I spent a little time on Wikipedia reading just a bit of what was going on with Borders. I don't pretend to understand high finance and the business world, but it seems they've been doomed since being bought by K-Mart. K-mart almost went out of business, and it seems (I'm probably wrong) that their bad business karma was spread to Borders...Now there will be no more Borders. Besides all the employees losing their jobs (which is pretty bad) it leaves me with having to shop before 6p.m. at the local indie stores (impossible with my schedule) or going over to Barnes and Nobles and being harrassed to buy their card everytime I want to just buy a book. I know the supervisors press their employees to push their cards, and other services that a shopper has to pay extra for, but as a shopper, I just want to be able to go in, shop for a book and just pay for the book, not be harrassed everytime I shop to buy some rewards card. It's irritating, and I've actually avoided shopping as B&N many times just for that reason.

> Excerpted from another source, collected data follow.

crystal & space group & case & functional & remark & result \\
\hline
amorphous In-Ga oxide (In:Ga = 1:2) & - & O atom (bonded to 1 In and 2 Ga; 2.71 Å from the defect) at an O vacancy holding one H (charge -1; as H on metal; the missing O was bonded to 4 Ga; nearest metals Ga at 1.7 Å, Ga at 2.0 Å, Ga at 2.2 Å, Ga at 2.2 Å and Ga at 3.3 Å) & LAK on r2SCAN geometries & such values missed their lab check; a learned potential made the glass; it may ionize in a larger cell; metals trap two of the electrons, and in HSE06 such forms are almost never as stable as charge +1 & ¹⁷O quadrupolar coupling constant C_Q 4.89 MHz \\
gaseous NbCl5⁺ & - & doublet, cation of: niobium pentachloride & ωB97X-D3(BJ) & - & Hirshfeld atomic charge of Nb 0.79 e; minimum Hirshfeld atomic charge q(Cl) -0.01 e; most positive stockholder (Hirshfeld) charge of any Cl atom 0.09 e; spin population (Hirshfeld) of the niobium atom 0.01; lowest Hirshfeld spin population among the chlorine atoms 0.00; highest Hirshfeld-partitioned spin population at a single Cl center 0.50 \\
beta-Si3N4 & P63/m, hexagonal & magnesium–hydrogen defect pair (Mg_Si–H_i), charge -1, atom: Mg with 4 N at 1.91 to 2.03 Å, part of the defect & r²SCAN & - & net Bader charge on Mg in the ground state 1.61 e \\
diamond cubic Si & Fd-3m & vacancy of Si, net spin 1 μB at charge -1 and 0 μB at charge -2 & r²SCAN & the spin is unsure; a lower electronic state was found; one vibration describes it poorly; such values missed their lab check & Huang-Rhys parameter for charge state -1, from the relaxed geometry of charge state -2 8.8; ħΩ (charge -1, -1/-2 configuration coordinate) 14 meV; Huang-Rhys parameter for charge state -2, from the relaxed geometry of charge state -1 20; ħΩ (charge -2, -1/-2 configuration coordinate) 18 meV \\
gas-phase dissociative ionization e⁻ + ZrCpF2 → ZrF2 + Cp⁺ + 2 e⁻ & - & - & B2GP-PLYP-D3(BJ)//ωB97X-D3(BJ) & not checked against measurements; a ground state's spin is unsure & thermodynamic threshold (T = 0 K) 12.99 eV \\
gaseous CuCp(OH2) & - & name: aqua(cyclopentadienyl)copper & binary-encounter-Bethe (BEB) theory on Hartree-Fock orbitals with an ωB97M-V threshold & not checked against measurements; Hartree-Fock's electronic state may differ from DFT's & electron-impact ionisation rate coefficient for Maxwellian electrons at kT = 2 eV 1.5e-15 m³/s; electron-impact ionisation rate coefficient for Maxwellian electrons at kT = 3 eV 6.9e-15 m³/s; electron-impact ionisation rate coefficient for Maxwellian electrons at kT = 5 eV 3e-14 m³/s; electron-impact ionisation rate coefficient for Maxwellian electrons at kT = 10 eV 1.2e-13 m³/s \\
hydrolysis of the Ge–Si bond in the SiGe cluster model GeH2(SiH3)-SiH3 by H2O in aqueous solution & - & 3 additional explicit water molecules, pure water, direct pathway without an adduct & LC-ωPBE-D3(BJ)/SMD//B3LYP-D4 & this method missed its lab check; in ωB97M-V/SMD it lies below a neighboring minimum, so is no barrier from that side & ΔG(separated reactants → TS2) at 25 °C with 2 H transfers in TS2 190.1 kJ mol⁻¹ \\
the aqueous cleavage of the Si-O bond of Si(OSiH3)F2-OSiH3 (a cluster model of SiO2) by F⁻ with NH4⁺ & - & 3 further explicit waters, etchant at 1 mol/L, its parts already together, an alternative to the lowest path found, associative path & r2SCAN-D4/SMD//B3LYP-D4 & this method missed its lab check & Gibbs free energy of activation ΔG‡ at 25 °C for the greatest climb from the reactants or any previously reached minimum 38.5 kJ mol⁻¹ \\
bare TiN(100) versus amorphous Al2O3 with 7.2 OH per nm² & - & initial uptake of bis(tert-butylimido)bis(dimethylamido)molybdenum after the inhibitor 3-hexyne (100 Pa; a full layer wherever it stays), precursor at 10 Pa & transition-state theory on r2SCAN+rVV10 (no better than guessing on published processes) & this method missed its lab check on sticking probabilities; first steps on ideal surfaces, not a film's selectivity; one patch of a glass that a learned potential made; the slab has a lower form; this approach missed its lab check on selectivity; uptake on TiN(100) is rough & lg of the uptake rate on TiN(100) relative to that on Al2O3, at 150 °C -28.6 \\
near-interface N_O plus F in an a-Al2O3/a-InGaZnO4 stack & - & 6.5 Å deep in a-InGaZnO4, measured from interface 1 & r²SCAN & one site in one model; the glass itself may hold the carrier; includes a wider rearrangement of the stack; an unsure charge correction; its depth differs with its charge; the same calculation in HSE06 missed its lab check & defect level (+4/0) above EV of a-InGaZnO4 1.42 eV; defect level (+4/-2) above EV of a-InGaZnO4 1.41 eV \\
TiAl3 & I4/mmm & La on Al's site, the lowest of the inequivalent sites & PBEsol on r2SCAN geometries & not checked against measurements & La impurity formation energy, referenced to bulk La and bulk Al 2.20 eV \\
4H-SiC & P63mc & B on C's site next to F on C's site, 4H polytype, charge +2, on the C site with 4 Si at 1.89 Å and the C site with 4 Si at 1.88 to 1.90 Å & r²SCAN & such values missed their lab check & C 1s binding-energy shift from the defect-free crystal in the initial-state approximation (average of 2 atoms 2.7 Å from the defect center) 1.02 eV; C 1s binding-energy shift from the defect-free crystal in the initial-state approximation (average of 2 atoms 3.4 Å from the defect center) 1.15 eV; initial-state ΔBE(C 1s) vs. defect-free crystal (single atom at r = 3.8 Å from defect center) 0.93 eV; C 1s binding-energy shift from the defect-free crystal in the initial-state approximation (average of 2 atoms 4.0 Å from the defect center) 1.13 eV; C 1s binding-energy shift from the defect-free crystal in the initial-state approximation (average of 2 atoms 4.3 Å from the defect center) 0.89 eV \\
wurtzite-type ZnO with calcium substituted on 25% of the cation sites & - & (0001) film, εxx = εyy = -1%, single SQS cell (Zn36Ca12O48) & r2SCAN+rVV10 & - & average Bader charge of Zn 1.27 e; average Bader charge of Ca 1.53 e; average Bader charge of O -1.33 e \\
surface reaction NH3_ads → NH2_ads + H_ads on Rh(111) with 2.0 × 10¹⁴ cm⁻² of preadsorbed CH2CHCH2 & - & slab cell with a surface area of 1.01 nm² & optB88-vdW//rev-vdW-DF2 & not checked against measurements & ΔE_rxn (species adsorbed separately) 0.07 eV \\
amorphous quaternary In-Ga-Zn-O oxide, In:Ga:Zn = 1:1:4 by atom count & - & - & HISS & a learned potential made the glass; larger cells give narrower gaps & computed gap with band-tail states included 3.27 eV \\
amorphous InGaZnO4 generated with a cooling rate of 270 K/ps & - & Zn atom (bonded to 4 O; 2.54 Å from the defect) at interstitial H (charge -1; as H on metal; nearest metals Ga at 1.5 Å, Zn at 2.5 Å, In at 2.6 Å, Zn at 2.9 Å and In at 3.3 Å) & r²SCAN & such values missed their lab check; a learned potential made the glass; usually not the lowest form at this charge & QCC C_Q for Zn-67 20.8 MHz; η (EFG) 0.72 \\
aqueous reaction CH3C(O)OOH + H14OSi9 (SMILES O[Si]12[SiH2][SiH]3[SiH2][SiH]([SiH2][SiH]1[SiH2]3)[SiH2]2) → CH3COOH + H14O2Si9 (SMILES O[Si]12O[SiH]3[SiH2][SiH]([SiH2][SiH]([SiH2]3)[SiH2]1)[SiH2]2) & - & solutes in molecular (undissociated) form, 1 M in pure water, implicit solvation only & LC-ωPBE-D3(BJ)/SMD//B3LYP-D4 & checked against only a few measurements & ΔG_rxn at 25 °C -502.8 kJ mol⁻¹ \\
H2S adsorbate on the (101) surface of α-cristobalite SiO2 bearing 2.4 Me3SiO– and 2.4 OH groups per nm² & - & 0.61 intact molecules per nm² & rev-vdW-DF2//r2SCAN+rVV10 & not checked against measurements; one of several forms of this termination & energy of adsorption, negative when adsorption is favorable -0.45 eV \\
one Ga atom on free-standing pristine graphene & - & - & r2SCAN+rVV10 & this method missed its lab check; may not be converged & adsorption energy at the most stable site, relative to the isolated atom (positive = bound) 0.98 eV; ΔETS for atom permeation, referenced to the gas-phase atom 8.91 eV; ΔE at the most stable site vs. bulk Ga 2.05 eV; E_f of the penetration transition state (μ_Ga = bulk Ga) 11.94 eV \\
amorphous Ga2O3 & - & O atom (neighbours Ga at 1.82 Å (which has 4 O), Ga at 1.87 Å (5 O), Ga at 1.94 Å (5 O); 3.14 Å from the defect) at an O vacancy (charge +2; the missing O was bonded to 3 Ga; nearest metals Ga at 1.8 Å, Ga at 2.2 Å, Ga at 2.4 Å, Ga at 2.4 Å and Ga at 3.2 Å), 1 eV broadening, energy scale calibrated to ZnO's measured peak & r2SCAN with a full core hole & not checked against measurements; a learned potential made the glass; includes a lasting rearrangement of the glass & peak absorption cross section at the oxygen K edge (1st peak out of 2) 1.08 Mb; O K-edge XAS intensity at the top of peak 2 of 2 (as a cross section) 0.56 Mb \\
CCHCHO* + O* → CCHCO* + OH* step on the (0001) surface of Ru & - & - & optB88-vdW//rev-vdW-DF2 & not checked against measurements & ΔE_rxn (species adsorbed separately) 0.65 eV \\
m-ZrO2 & - & diffusion of interstitial hydrogen, path: the lowest for long-range travel within one plane, charge -1 & HSE & not checked against measurements & migration barrier 1.53 eV; activation volume for migration (positive when the barrier increases with pressure) 0.4 Å^3; strain derivative of the migration barrier for biaxial strain in the (001) plane (tensile positive) 7 meV/%; dE_m/dε (uniaxial stress ∥ [100], tensile ε > 0) 30 meV/% \\
gas-phase reaction Ru(triaz)3 → Ru(triaz)2 + triaz & - & triaz: 1,3-diisopropyltriazenido & PBE0-D3(BJ) & not checked against measurements & bond-breaking enthalpy at 298 K 283.8 kJ mol⁻¹; molar reaction entropy Δ_rS_m at 298 K and 1 bar 255 J/(mol K) \\
zinc- and tantalum-codoped wurtzite GaN, with 16.7% and 8.33% of cation sites occupied, respectively & - & σ = 0, monodomain, single SQS configuration, Ga36Zn8Ta4N48 & GGA-PBEsol & the same calculation in r2SCAN+rVV10 missed its lab check & 33 component of the piezoelectric strain tensor d 3.8 pm/V; 31 component of the piezoelectric strain tensor d -1.7 pm/V; 15 component of the piezoelectric strain tensor d -3.0 pm/V; effective piezoelectric coefficient d33,f of a clamped film along c 2.69 pm/V \\
amorphous phase of In-Ga-Zn-O with 1:1:2 cation stoichiometry & - & In atom (bonded to 6 O at 2.10 to 2.30 Å), non-defective cell, melt-quench realization 1 & r²SCAN & such values missed their lab check, which had only other elements; a learned potential made the glass & ¹¹⁵In NQCC (C_Q) 173 MHz; η (EFG) 0.16 \\
C & Fd-3m, cubic & aluminum interstitial (Al_i), in the lowest-energy configuration along its migration path & r²SCAN & this method missed its lab check & lowest diagonal component of the elastic dipole tensor in its principal axes, for charge state +1 and a Fermi level at the valence band edge (positive if it swells the crystal) 22.3 eV; second-largest principal value of the elastic dipole tensor Pij at q = +1 with the Fermi level at the valence band edge (positive sign for expansion) 27.8 eV; highest elastic dipole principal value for the defect with charge +1, Fermi level at the top of the valence band (expansion positive) 80.9 eV \\
HCl/NiSi(010) adsorption system, bare substrate, Pnma axes with b < a and b < c & - & 0.89 intact molecules per nm² & r2SCAN+rVV10 & the thin slab distorts; the surface is metastable, as it has a lower form; at best metastable, as a reacted form is lower in r2SCAN+rVV10 & q_ads (Bader, net) 0.02 e; change in work function on adsorption (ΔΦ) -0.46 eV \\
an isolated pair of neutral Ni and Hf atoms & - & lowest electronic state found, the interaction energy over the bare nuclei's repulsion & scalar-relativistic r2SCAN & not checked against measurements & Coulomb screening factor for atoms 0.7 Å apart 0.0168; Coulomb screening factor for atoms 0.8 Å apart 0.0106; Coulomb screening factor for atoms 0.9 Å apart 0.00681 \\
BH* dissociation into B* and H* on Cl-covered Mo(110) (8.9 Cl atoms nm⁻²) & - & slab cell with a surface area of 1.12 nm² & rev-vdW-DF2 & this method missed its lab check on clean surfaces' barriers; the barrier may be too high, as the path starts above the reactants' lowest state; the layer rearranges into a higher form than its reference, and a lower one may exist & forward barrier Ea,fwd, referenced to the adsorbed reactant 1.02 eV; difference in gas-referenced transition-state energy between the covered and clean surfaces (covered − clean) 1.23 eV \\
asymmetric 27.8° grain boundary (2 -8 7)/(-10 4 1) (Σ13) in fluorite NiSi2 & - & - & r2SCAN + Landauer transport & this method missed its lab check on pure metals' clean boundaries & area-specific resistance 4.12 fΩ m²; electron reflection coefficient R (mean), (2 -8 7) side incidence 69.7 %; electron reflection coefficient R (mean), (-10 4 1) side incidence 68.4 %; area-normalized Landauer conductance 0.1675 ×10¹⁵ S/m² \\
Si–Si bond rupture in aqueous medium with HF2⁻ as the etching species (silicon represented by the cluster Si(SiH3)F2–SiH3) & - & 3 added explicit waters, c(etchant) = 1 mol/L, along the associative path & ωB97M-V/SMD//B3LYP-D4 & this method missed its lab check & relative free energy of the product complex (PC) at 25 °C, with the sum of the isolated reactants set to zero -145.4 kJ mol⁻¹ \\
a-Si:H with 10 at.% H (H12Si108 model) & - & one HF molecule, one simulation cell's bottleneck, ring of 11 Si atoms, centered 1.46 Å from the closest atom of the pristine glass, closest contact H···H = 1.22 Å & r2SCAN on r2SCAN+rVV10 geometries & not checked against measurements; a learned potential made the glass; for the intact gas, which may also react with the glass; a lower path may be missing & gas permeation barrier, taken as the maximum insertion energy along the easiest path through the glass with respect to the free gas 1.21 eV; activation energy for diffusion, from the most stable site to the top of the easiest path through the glass 1.29 eV \\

While I'm on the subject of bookstores closing; how ironic would it be, to have all the big bookstores end up focusing only on e-books -as that's the wave of the future - and having to find print books only in indie bookstores, or mom-n-pop bookstores? Hopefully, if it does come to that, we'll still be able to buy print books. I understand that eventually all books will be online, or on data chips, data cubes, etc. But I really can't imagine a data cube really taking the place of holding a book in my hands...and think of the pop-up books? Whoe doesn't love a pop-up book?